- _TASK INSTRUCTIONS_: According to the speech on biodiversity, in which city is the 10th Conference of the Parties of the CBD held?

- _PAGE EXTRACT_:
The time for talking is over. It is time for providing answers, solutions, actions. We are all tired of endless meetings which just postpone the solutions for the problems. We are also tired of decisions which are dissociated from real life. While that happens, over the past few years, not only has there been an absence of relevant signs of reduction of biodiversity loss but also the available indicators portray a growing deterioration of global biodiversity. Reverting this process, which in essence is a result of human activity, requires an unprecedented effort, with strong and determined responses from all global societies. Essentially, political will is required to change the patterns of the way different segments of society appropriate biodiversity resources for themselves.

This is what I bring with me: good will, political will, so that we can forge here a pact to implement the CBD and build solid partnerships among the various sectors of society. We cannot, we do not have the right to lose this opportunity if we don’t want to increase the human, social, economic and environmental costs of biodiversity loss. If we don’t want to increase the lack of credibility of the multilateral system

In the last 10 days, we had time enough to see the differences that separate us. We have now only three days to see what unites us. In only three days, we will be looking at the decisions taken at the 10th Conference of the Parties of the CBD, in Nagoya. It is up to us to decide what kind of results we will be taking home. And with which face we will be looking at our children.

We have been negotiating a Protocol on Access and Benefit-Sharing which is fundamental to overcome the implementation deficit of the Convention and to combat biopiracy. We have been discussing a new Strategic Plan for the period post-2010, and a new Strategy for Resource Mobilization. A central part of our future efforts must include support for national agendas to reach targets on biodiversity, ensuring country ownership and supported by predictable, additional and sufficient resources and technology.

These three elements — the Protocol on Access and Benefit-sharing, the Strategic Plan and the new Strategy for Resource Mobilization — are part of an indivisible package for COP-10. They should be considered, discussed and negotiated with the attention and urgency that the matter deserves.

Ladies and gentlemen,

The multilateral system is based on consensus. And we all know how consensus can be difficult when so many different social, economic and environmental realities get together. We have then two choices: either sticking stubbornly to our points of view, trying to find the perfect agreement, and probably taking many more years for that, or, alternatively, trying to listen, to negotiate, to understand the other side’s perspectives, being flexible, and achieving an agreement which might not be perfect, but it is the possible agreement.

- _DATA SUPPLIED_:
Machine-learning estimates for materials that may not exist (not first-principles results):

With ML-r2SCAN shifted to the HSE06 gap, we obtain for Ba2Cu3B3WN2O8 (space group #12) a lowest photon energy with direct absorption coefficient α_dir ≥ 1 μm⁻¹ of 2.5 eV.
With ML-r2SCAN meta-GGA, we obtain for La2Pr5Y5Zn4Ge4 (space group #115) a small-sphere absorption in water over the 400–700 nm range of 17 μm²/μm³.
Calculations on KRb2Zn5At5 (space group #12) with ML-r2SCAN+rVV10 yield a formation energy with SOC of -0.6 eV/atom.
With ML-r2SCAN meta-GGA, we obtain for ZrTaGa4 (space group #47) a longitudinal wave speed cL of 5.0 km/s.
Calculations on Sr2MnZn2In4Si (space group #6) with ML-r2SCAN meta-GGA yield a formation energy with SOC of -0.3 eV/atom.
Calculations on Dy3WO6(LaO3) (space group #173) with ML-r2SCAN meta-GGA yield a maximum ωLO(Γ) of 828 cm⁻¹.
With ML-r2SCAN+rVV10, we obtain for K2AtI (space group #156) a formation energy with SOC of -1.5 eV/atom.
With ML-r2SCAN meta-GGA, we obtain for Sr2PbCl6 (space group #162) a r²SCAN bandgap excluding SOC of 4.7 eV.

- _OUTPUT OF THE TASK_: It is held in Nagoya.